Biden Could Trade a Climate Win for Ukraine Aid

The Biden administration may be open to rolling back its pause on liquified natural gas (LNG) facility approvals in return for the passage of a Ukraine aid package in Congress, according to reporting from Reuters. This would undo what many saw as a significant climate victory from Biden, at a time when his careful dance between the oil derricks and smokestacks risks alienating voters who want to see legitimate progress on the issue.

Biden paused the permitting process for pending and future LNG export facilities in January, angering the fossil fuel industry and elating climate advocates. The facilities, which are sprouting up in record numbers as the U.S. has taken over as the world’s biggest exporter of LNG, each help lock in millions of tons of excess emissions over the coming decades — the same decades the world is supposed to use to get to net-zero emissions. The pause was seen as an acknowledgement of that conflict; undoing it might be seen as a betrayal.

According to the Reuters report, the argument from the White House would be that ending the pause would have no impact on near-term LNG exports, since it only affects facilities that are not yet built and operating. An industry source familiar with the ongoing discussions told Reuters that the administration “can tell the climate folks substantively nothing has changed.”

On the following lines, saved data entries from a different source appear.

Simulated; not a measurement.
{"material": "C2/m GaTe(20-1) on Fdd2 Ba₃P₄(110)", "family": "junctions of semiconductors and insulators", "design": {"substrate": "Ba3P4", "film": "GaTe", "fit": 1}, "method": "One abrupt interface between two stoichiometric slabs in vacuum, at 0 K, with the film strained to the substrate. Indices are on the axes of each space group's standard setting. Each crystal was relaxed beforehand in r²SCAN+rVV10 in VASP. The learned potential PET-MAD ranked its faces and endings, and with D3 chose the arrangement, and but for magnetic metals and some other magnets set the film's thinning and inner displacements and each slab's far face, which DFT holds as they are. r²SCAN+rVV10 in our DFT code (PAW, 480 eV, dipole correction) relaxed up to 6 Å on each side of the interface, and the same atoms of each slab alone, for up to three pairs of endings. The values are those of the pair with the highest work of separation less the cost of its two cuts, which is the potential's less what the bare slabs gain in DFT. Band edges are those of the unstrained bulk crystals in HSE06, plus any spin–orbit shift from r²SCAN in VASP, lined up by the atoms' potentials in each slab's middle, and followed to the interface along any field there.", "check_against_measurements": {"summary": "The valence offsets were compared with published measurements on 103 pairs, whatever face was measured, and the conduction offsets on 40, many of them derived from measured gaps. They were 0.91 and 0.93 eV off (root mean square). Half of the valence offsets were within 0.38 eV, but 19 missed by over 1 eV, and the worst by 3.9 eV. Sorted afterwards, those with a face that is said to be made neutral by a partly filled plane, or with a warning of a field, did no better than predicting no change, and those with a gap of over 6 eV were about 1.2 eV off. The work and the dipole are unchecked. About a fifth of the library was added after this comparison: most of its magnets, ordered alloys and semimetals, every crystal of over 24 atoms, and those with Pr, Nd or a noble gas.", "properties": {"valence offset": {"bar": "missed, with a mean error in a change of 0.92 eV, against a bar of 0.35 and 1.76 for predicting no change", "least_change_taken_as_resolved": "0.95 eV"}, "conduction offset": {"bar": "missed, with a mean error in a change of 0.70 eV, against a bar of 0.35 and 1.42 for predicting no change", "least_change_taken_as_resolved": "0.95 eV"}}}, "known_limit": "Our DFT code often warns that a k-mesh, which is shifted off Γ, lacks the crystal's symmetry. For 107 bulk crystals with that warning, the HSE06 gaps were within 0.1 eV of VASP's. Its effect on the slabs is untested.", "warnings": ["Nothing tests how far the two crystals would react in time, or whether this interface could be grown. Other faces, endings or oxygen contents can give very different values."], "substrate": {"formula": "Ba3P4", "space_group": "Fdd2", "lattice_lengths_A": [14.824, 18.217, 6.184], "face": "(110)", "cells_in_the_ending": 1, "outer_planes_before_relaxing": "P, Ba₂ at 0.7 Å, P₃ at 1.8 Å, Ba₂ at 2.6 Å", "on_the_relaxed_bare_face": "each element's outermost atom lies at a depth of 0.0 Å for P and 0.7 Å for Ba", "hse06_gap_eV": 1.07, "r2scan_rvv10_gap_without_spin_orbit_coupling_eV": 0.64, "spin_orbit_coupling_included": true, "bare_ionisation_energy_eV": 3.43, "bare_electron_affinity_eV": 2.36}, "film": {"formula": "GaTe", "space_group": "C2/m", "lattice_lengths_A": [17.613, 4.071, 10.493], "face": "(20-1)", "cells_in_the_ending": 1, "outer_planes_before_relaxing": "Te, Te₂ at 0.8 Å, Ga₂ at 1.5 Å, Ga at 2.4 Å", "on_the_relaxed_bare_face": "each element's outermost atom lies at a depth of 0.0 Å for Te and 1.3 Å for Ga", "note": "The lattice lengths are the unstrained crystal's, and the bare levels the strained film's.", "hse06_gap_eV": 1.65, "r2scan_rvv10_gap_without_spin_orbit_coupling_eV": 1.33, "spin_orbit_coupling_included": true, "bare_ionisation_energy_eV": 5.05, "bare_electron_affinity_eV": 3.4}, "fit": "3 cells of GaTe(20-1) on 2 of Ba₃P₄(110), with [010] along [001], in 145.2 Å² and 220 atoms; the film is strained by +1.3% and −0.8% in the plane and +0.2% along its normal", "values": {"valence_offset_eV": -0.99, "conduction_offset_eV": -0.41, "work_of_separation_J_per_m2": 0.31, "shortest_distance_across_A": 3.52, "interface_dipole_eV": 0.63, "alignment": "staggered (type II), with the lower conduction edge in GaTe and the higher valence edge in Ba₃P₄"}, "standard_errors": {}, "definitions": {"valence_offset_eV": "The film's valence edge less the substrate's.", "conduction_offset_eV": "The film's conduction edge less the substrate's.", "work_of_separation_J_per_m2": "The energy to part the interface into two relaxed slabs, with the film still strained.", "shortest_distance_across_A": "The shortest distance between an atom of the substrate and one of the film.", "interface_dipole_eV": "How far joining raises the film's levels against the substrate's, from where a common vacuum level puts them."}, "search": ["the learned potential PET-MAD, with D3's dispersion, relaxed 32 placings, and has a work of separation of 0.38 J/m² for this one", "Ba₃P₄ ends, before relaxing and in one cell of its face, in P, Ba₂ at 0.7 Å, P₃ at 1.8 Å, Ba₂ at 2.6 Å", "GaTe ends, before relaxing and in one cell of its face, in Te, Te₂ at 0.8 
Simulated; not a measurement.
{"formula": "CaY2ZrO6", "space_group": "R3", "property": "point defect", "of": {"defect": "Li on Ca's site"}, "method": {"name": "r²SCAN supercell at one k-point, searched from several starting structures in PBEsol, corrected for its size, and set against HSE06's band edges", "program": "VASP 6.6.1, with our DFT code for the band edges and the permittivity, and pydefect 0.10.1 for the correction", "known_error": "Twenty-four acceptors' levels were 0.26 eV from measured ones on average, and mostly too deep, and localised holes were up to 0.8 eV too deep; formation energies were 0.5 eV off for Schottky and Frenkel pairs, nearly all in halides, and a like calculation of neutral oxygen vacancies was 0.8 eV off."}, "notes": ["Charges from +1 to −1 were calculated, in a supercell of 60 atoms whose images lie 10.0 Å apart. There, at one mean-value k-point, away from Γ, VASP relaxed nine defect structures with PBEsol, and then, with r²SCAN, the best at each charge that the defect held. A relaxation stops, often at its first step in the second functional, once it is predicted to gain under 4 meV more in the first or 8 meV in the second, and that gain is counted. One that runs out of steps may have up to 50 meV left. The size correction (after Kumagai and Oba) uses a static permittivity of 14.8 to 15.3 by axis.", "The remaining notes are on the crystal's structure and ground state.", "The gap in r²SCAN is typically 20 to 30% too narrow, by our tests."], "caution": "Some of these results are doubtful; see the notes after them.", "structure": {"cell": {"a": 5.707, "c": 14.949}, "sites": [["Ca", "3a", 0, 0, 0], ["Y", "3a", 0, 0, 0.2188], ["Y", "3a", 0, 0, 0.7207], ["Zr", "3a", 0, 0, 0.5086], ["O", "9b", 0.01, 0.3697, 0.7807], ["O", "9b", 0.0586, 0.6748, 0.2741]], "relaxed_in": "r²SCAN", "starting_structure": "a calculated one from the Alexandria database"}, "values": {"host_band_gap_eV": 6.23, "stable_charges": [1, 0, -1], "transition_levels": [{"charges": "+1/0", "above_valence_band_eV": null, "below_conduction_band_eV": null}, {"charges": "0/-1", "above_valence_band_eV": 1.14, "below_conduction_band_eV": 5.09, "kind": "hole localised at the defect"}], "formation_energy_with_fermi_level_at_valence_band_top_eV": {"+1": 1.37, "0": 1.92, "-1": 3.06}, "formation_energy_with_fermi_level_in_mid_gap_eV": -0.06, "growth_for_these_energies": {"favours_the_defect": "most", "chemical_potentials_from_elements_at_0_K_eV": {"Li": -2.6, "Ca": -5.43}, "in_equilibrium_with": ["the phases into which the crystal would decompose, in its place", "O₂ gas at 1000 K and 1 bar", "solid Y₂O₃ from the Materials Project", "solid CaZrO₃ from the Materials Project", "solid Li₂ZrO₃ from the Materials Project", "solid Y₄Zr₃O₁₂ from the Materials Project"]}, "unpaired_electrons": {"+1": 0, "0": 1, "-1": 0}, "capture_of_a_carrier": {"charge_before": 0, "captures": "electron", "zero_phonon_line_eV": 5.09, "relaxation_energy_eV": 1.21, "mean_phonon_energy_meV": 51, "huang_rhys_factor": 23.9, "classical_barrier_to_nonradiative_capture_eV": 3.1, "emission_peak_if_radiative_eV": 3.88, "emission_width_at_300_K_eV": 0.67}}, "ground_state": {"method": "r²SCAN", "program": "our DFT code", "energy_above_hull_meV_per_atom": 43, "magnetic_order": "none"}, "notes_on_the_results": {"notes": ["Aligned by the mean electrostatic potential, HSE06's valence-band top lies 0.75 eV below r²SCAN's, and its conduction-band bottom 0.30 eV above r²SCAN's, whose gap is 5.17 eV with the supercell's settings. Unless it is said below, a deep level stays put while those edges move, so its depth changes by that edge's shift.", "The level (+1/0) isn't settled, since if the localised hole comes out too deep, it comes out too near the valence band. The crossing (+1/−1) doesn't depend on that, and lies 0.85 eV above the valence-band top. At the level (0/−1) the hole is localised on a single O (one with 1 Li, 2 Y and 1 Zr neighbours). Its energy is taken from the orbital that it empties, in the distorted cell with that orbital filled, since r²SCAN would spread it out, and moves with the valence-band top from r²SCAN to HSE06.", "At a charge of −1, it has 3 O at 2.08 Å, where Ca had 6 O at 2.29 to 2.46 Å (of which 3 O are now 2.94 Å away), and lies 0.5 Å off the site. At a charge of +1, it has 4 O at 1.98 to 2.44 Å, where Ca had 6 O at 2.29 to 2.46 Å (of which 2 O are now 2.90 Å away), and lies 0.4 Å off the site, and 2 O atoms have moved 0.6 to 0.8 Å off their sites, and two O have formed a bond of 1.52 Å. At a charge of 0 the defect has the localised hole. 71% of its orbital is on one O, with 8% on another O and 7% on one Y nearby. The first O's bond to Li, of 2.08 Å, lengthens by 0.12 Å, its bond to Zr, of 2.17 Å, lengthens by 0.20 Å, and its 2 bonds to Y, of 2.19 to 2.29 Å, lengthen by between 0.11 and 0.16 Å.", "These energies put the crystal 43 meV per atom above its competing phases of other formulas, so it is taken as level with them, which narrows the chemical potentials' range or fixes them.", "At a charge of 0 the defect can capture an electron from the conduction-band bottom, which frees 5.09 eV. The atoms then move, by 2.4 amu^½ Å in mass-weighted distance, and give 1.21 eV to phonons, so the emission peaks at 3.88 eV. Of that relaxation, 0.39 eV is the correction for the cell's size, mostly for the ions' polarisation beyond it. The motion and its forces are only those within the cell. By the forces that set off that motion, the phonons' mean energy is 51 meV, and so the Huang–Rhys factor is 24. That makes the band 0.58 eV wide at half its height in the cold, and 0.67 eV at 300 K. The two states' parabolas cross 3.1 eV up, which is the classical barrier to capture without light. Any error in HSE06's gap passes into these energies. Stiff modes rule the phonons' mean energy, so the Huang–Rhys factor is a lower bound. The electron is taken from its band's edge, though by this method it first traps itself in this crystal, by 0.60 eV, which would lower the zero-phonon line by as much. In our tests in GaN, this method's emission peaks were 0.15 to 0.9 eV too low.", "By this method a hole also traps itself in the perfect crystal, by 0.76 eV, so no more than the rest of its depth binds it to the defect.", "These numbers aren't settled, and are only for information. Counted from the valence-band top, the runs put the level (+1/0) at 0.55 eV.", "O₂ is taken as no richer than at 1000 K and 1 bar, and all else is at 0 K. With the Fermi level less than 3.17 eV below the conduction-band bottom its energy is below zero, so it would form until it had pushed the Fermi level back.", "The charge 0 is stable by only 0.29 eV, which is within this method's error, so it may not be stable at all. This Li has no valence electron left to give once the defect's charge is −1, so at +1 the further holes are on the host's atoms. Only the nearest neighbours are listed, so longer bonds may be left out. HSE06 often makes so wide a gap too narrow, by a few tenths of an eV or, in the widest, by over 2 eV, so levels may lie further from one edge or both than is given, and one just inside the true gap may be missed. The edges' error also passes into the formation energies of charged states, and of those with a shallow or localised carrier."]}, "run_times": {"this_property": ["Our DFT code, r²SCAN single point (10 atoms, 4×4×4 k-mesh): 6 s on 4 vCPUs (AMD EPYC).", "Our DFT code, HSE06 single point with band energies (10 atoms, 50 k-points, bands at 6 k-points): 74 s on 16 vCPUs (AMD EPYC).", "Our DFT code, r²SCAN single point with band energies (10 atoms, 5×5×5 k-mesh, bands at 4 k-points): 5 s on 4 vCPUs (AMD EPYC).", "Our DFT code, r²SCAN DFPT Γ-point phonons, permittivity and Born charges with their ground state (10 atoms, 4×4×4 k-mesh, further k-points of its own for the field's response): 19 s on 16 vCPUs (AMD EPYC).", "pydefect, finite-size charge corrections, 14 runs: 2 to 3 s each on 4 vCPUs (AMD EPYC), summing to 30 s.", "Its runs, timed or not, include those on the perfect crystal, and any on an element, but not those behind its hull of competing phases."]}}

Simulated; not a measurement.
{"formula": "AgCoO2", "space_group": "P6_3/mmc", "property": "phonon spectrum", "method": {"name": "harmonic phonons by finite displacements in r²SCAN+U", "program": "The DFT code for the forces and phonopy 4.13 for the interpolation, with our own scripts for the force constants and sums", "known_error": "In our tests of r²SCAN on insulators without moments, the highest optical frequency at Γ, without any longitudinal shift, was typically 1.3% from the measured one (91 crystals) and the entropy at 298 K 1.2% (62), with nine in ten within about 6 and 4%, but one soft polar mode was 30% too low."}, "notes": ["The force constants are from frozen waves at 8 distinct wavevectors, on a superlattice that is at least 11 Å across.", "The LO–TO splitting is from Born charges and ε∞ found by perturbation theory with r²SCAN+U.", "The optical frequencies at Γ are without the shift of the longitudinal modes.", "The sums over the modes are given whether or not the crystal survives to each temperature, and leave out anharmonicity and thermal expansion.", "An instability between the calculated wavevectors could be missed, as could a weak one to a uniform strain.", "The Debye temperature is that of a Debye spectrum with the same mean frequency, and can lie far from the usual one, which rests on the sound waves.", "The dispersion's lines are in the reciprocal axes of the conventional cell, and run from Γ up to the wave that doubles the primitive cell. A point with * is interpolated, which is least sure for the lowest branches, and can make a real mode imaginary. At ζ = 0 the longitudinal modes have their shift for that direction.", "The remaining notes are on the crystal's structure and ground state.", "r²SCAN+U puts Cu's and Ag's filled d levels too high, so such a compound's gap is typically 0.8 to 1.5 eV too narrow, and can close."], "structure": {"cell": {"a": 2.867, "c": 24.508}, "sites": [["Ag", "2a", 0, 0, 0], ["Ag", "2c", "1/3", "2/3", 0.25], ["Co", "4f", "1/3", "2/3", 0.625], ["O", "4e", 0, 0, 0.0858], ["O", "4f", "1/3", "2/3", 0.1642]], "relaxed_in": "r²SCAN+U (U = 2.3 eV on Co)", "starting_structure": "a calculated one from the Materials Project"}, "values": {"has_imaginary_modes": false, "highest_frequency_cm-1": 711, "optical_frequencies_at_gamma_cm-1": [22, 22, 22, 22, 39, 39, 61, 61, 78, 78, 79, 79, 89, 89, 105, 105, 188, 219, 279, 279, 299, 506, 506, 510, 510, 510, 510, 515, 515, 585, 585, 589, 589, 590, 590, 593, 593, 659, 668, 668, 685, 686, 690, 705, 705], "highest_longitudinal_frequency_at_gamma_cm-1": 711, "frequencies_at_zone_boundary_cm-1": {"A": [11, 11, 11, 11, 33, 33, 33, 33, 53, 53, 68, 68, 68, 68, 86, 86, 86, 86, 154, 154, 247, 247, 300, 300, 507, 507, 507, 507, 513, 513, 513, 513, 586, 586, 586, 586, 592, 592, 592, 592, 661, 661, 678, 678, 697, 697, 709, 709], "M": [101, 102, 102, 102, 157, 157, 158, 158, 166, 166, 167, 167, 289, 290, 290, 290, 299, 301, 307, 309, 429, 429, 430, 431, 482, 487, 487, 493, 509, 520, 526, 535, 538, 544, 546, 547, 550, 551, 552, 557, 603, 604, 609, 614, 622, 640, 641, 651], "L": [101, 101, 102, 102, 158, 158, 158, 158, 166, 166, 167, 167, 289, 289, 290, 290, 300, 300, 308, 308, 429, 429, 431, 431, 484, 484, 491, 491, 513, 513, 533, 533, 540, 540, 548, 548, 549, 549, 555, 555, 604, 604, 610, 610, 630, 630, 649, 649]}, "dispersion_cm-1": {"(ζ, 0, 0)": {"ζ = 0": [0, 0, 0, 22, 22, 22, 22, 39, 39, 61, 61, 78, 78, 79, 79, 89, 93, 105, 105, 188, 219, 279, 279, 299, 506, 506, 510, 510, 510, 510, 515, 515, 585, 585, 589, 589, 590, 590, 593, 656, 659, 668, 668, 685, 686, 690, 705, 705], "ζ = 1/4": [80, 82, 82, 84, 84, 114, 114, 124, 127, 134, 134, 170, 180, 185, 185, 189, 226, 259, 259, 279, 280, 284, 284, 289, 513, 516, 516, 518, 520, 522, 522, 527, 550, 555, 556, 559, 601, 605, 610, 611, 632, 634, 637, 649, 650, 665, 665, 670], "ζ = 1/2": [101, 102, 102, 102, 157, 157, 158, 158, 166, 166, 167, 167, 289, 290, 290, 290, 299, 301, 307, 309, 429, 429, 430, 431, 482, 487, 487, 493, 509, 520, 526, 535, 538, 544, 546, 547, 550, 551, 552, 557, 603, 604, 609, 614, 622, 640, 641, 651]}, "(ζ, ζ, 0)": {"ζ = 0": [0, 0, 0, 22, 22, 22, 22, 39, 39, 61, 61, 78, 78, 79, 79, 89, 93, 105, 105, 188, 219, 279, 279, 299, 506, 506, 510, 510, 510, 510, 515, 515, 585, 585, 589, 589, 590, 590, 593, 656, 659, 668, 668, 685, 686, 690, 705, 705], "ζ = 1/3*": [142, 142, 143, 143, 144, 144, 144, 144, 161, 161, 161, 161, 295, 295, 300, 300, 389, 389, 389, 389, 390, 390, 390, 390, 467, 467, 473, 473, 541, 543, 549, 549, 552, 552, 555, 561, 565, 567, 567, 570, 583, 583, 587, 587, 610, 610, 610, 610], "ζ = 1/2": [101, 102, 102, 102, 157, 157, 158, 158, 166, 166, 167, 167, 289, 290, 290, 290, 299, 301, 307, 309, 429, 429, 430, 431, 482, 487, 487, 493, 509, 520, 526, 535, 538, 544, 546, 547, 550, 551, 552, 557, 603, 604, 609, 614, 622, 640, 641, 651]}, "(0, 0, ζ)": {"ζ = 0": [0, 0, 0, 22, 22, 22, 22, 39, 39, 61, 61, 78, 78, 79, 79, 89, 89, 105, 105, 188, 219, 279, 279, 307, 506, 506, 510, 510, 510, 510, 515, 515, 585, 585, 589, 589, 590, 590, 593, 593, 659, 668, 668, 686, 690, 705, 705, 711], "ζ = 1/4*": [5, 5, 16, 16, 27, 27, 27, 37, 37, 63, 63, 73, 73, 79, 83, 83, 89, 89, 130, 176, 230, 264, 291, 306, 506, 506, 508, 508, 512, 512, 514, 514, 585, 585, 588, 588, 591, 591, 593, 593, 659, 664, 673, 683, 693, 701, 707, 711], "ζ = 1/2": [11, 11, 11, 11, 33, 33, 33, 33, 53, 53, 68, 68, 68, 68, 86, 86, 86, 86, 154, 154, 247, 247, 300, 300, 507, 507, 507, 507, 513, 513, 513, 513, 586, 586, 586, 586, 592, 592, 592, 592, 661, 661, 678, 678, 697, 697, 709, 709]}}, "density_of_states": {"bin_width_cm-1": 40, "percent_of_modes": [0, 2, 9, 12, 5, 2, 4, 8, 2, 2, 3, 1, 10, 14, 8, 11, 6, 1]}, "mean_frequency_cm-1": 389, "mean_frequency_by_element_cm-1": {"Ag": 141, "Co": 352, "O": 533}, "debye_temperature_of_the_mean_frequency_K": 747, "widest_gap_cm-1": 36, "branch_groups": [{"branches": 24, "range_cm-1": [0, 431], "kinetic_energy_percent": {"Ag": 49, "Co": 38, "O": 12}}, {"branches": 24, "range_cm-1": [467, 711], "kinetic_energy_percent": {"O": 88, "Co": 12}}], "zero_point_energy_meV_per_atom": 72.4, "vibrational_free_energy_meV_per_atom": {"50 K": 72, "100 K": 71, "200 K": 63, "298 K": 48, "600 K": -33, "1000 K": -195}, "vibrational_entropy_J_per_K_mol_atoms": {"50 K": 1.2, "100 K": 4.5, "200 K": 11.5, "298 K": 17.9, "600 K": 32.5, "1000 K": 44.6}, "isochoric_heat_capacity_J_per_K_mol_atoms": {"50 K": 2.8, "100 K": 7.0, "200 K": 13.8, "298 K": 18.2, "600 K": 22.8, "1000 K": 24.1}, "isochoric_specific_heat_at_298_K_J_per_g_K": 0.366, "mean_on_site_force_constant_N_per_m": {"Ag": 158, "Co": 500, "O": 281}, "rms_displacement_along_one_axis_at_298_K_Å": {"Ag": 0.075, "Co": 0.054, "O": 0.066}, "rms_displacement_along_one_axis_at_0_K_Å": {"Ag": 0.036, "Co": 0.032, "O": 0.048}, "rms_displacement_by_axis_at_298_K_Å": {"Ag": {"c": 0.065, "perpendicular to c": 0.08}, "Co": {"c": 0.058, "perpendicular to c": 0.052}, "O": {"c": 0.066, "perpendicular to c": 0.066}}}, "ground_state": {"method": "r²SCAN+U", "program": "dft", "energy_above_hull_meV_per_atom": 0, "magnetic_order": "none"}, "notes_on_the_results": {"notes": ["The zone's boundary is listed only where a wave doubles the cell. The softest mode there has 52% of its kinetic energy on Ag, 31% on Co and 17% on O, and moves the atoms mostly perpendicular to c."]}, "run_times": {"this_property": ["r²SCAN+U single point (16 atoms, 288 k-points): 22 s on 4 vCPUs (AMD EPYC).", "r²SCAN+U single point, 61 runs: from 29 s (16 atoms, 288 k-points) to 4.2 min (64 atoms, 72 k-points) on 16 vCPUs (AMD EPYC), summing to 1.8 h.", "r²SCAN+U DFPT permittivity and Born charges with their ground state (16 atoms, 200 k-points, further k-points of its own for the field's response): 29 s on 16 vCPUs (AMD EPYC).", "phonopy, phonon spectrum and thermal properties from given force constants (16 atoms): 5 s on 4 vCPUs (AMD EPYC).", "phonopy, phonon density of states from given force constants (16 atoms): 3 s on 4 vCPUs (AMD EPYC).", "phonopy, phonon dispersion from given force constants (16 atoms): 3 s on 4 vCPUs (AMD EPYC).", "Together these used 29 vCPU-hours."]}}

From an emissions perspective this may be true if only the next couple of years counted, but ignoring the future in order to have something we want in the present is sort of climate change’s whole deal.

The aid for Ukraine has been stalled on Capitol Hill for several months, with opposition from some corners of the Republican caucus. Speaker Mike Johnson has suggested ending the LNG pause could help grease the wheels for a vote in the House, which would likely win with a substantial majority. Of course, Johnson also could claim a victory in his home state of Louisiana, where a major LNG export facility is awaiting approval.

Climate activists are not likely to take the “nothing has changed” claim to heart. After Biden issued the pause, the praise was effusive; a spokesperson for Oil Change International called it “one of the most significant actions ever taken by a U.S. president to stop the dangerous expansion of fossil fuels.” The Sierra Club’s executive director said the pause “makes it clear that the Biden administration is listening to the calls to break America’s reliance on dirty fossil fuels.” The president of the League of Conservation Voters said it “sends a clear signal that the administration is taking the global commitment reached in December to transition away from fossil fuels seriously.”

If such a momentous step is considered standard trade fodder for Capitol Hill maneuvering, the idea that Biden grasps the difference between climate change and other policy issues is on tenuous ground.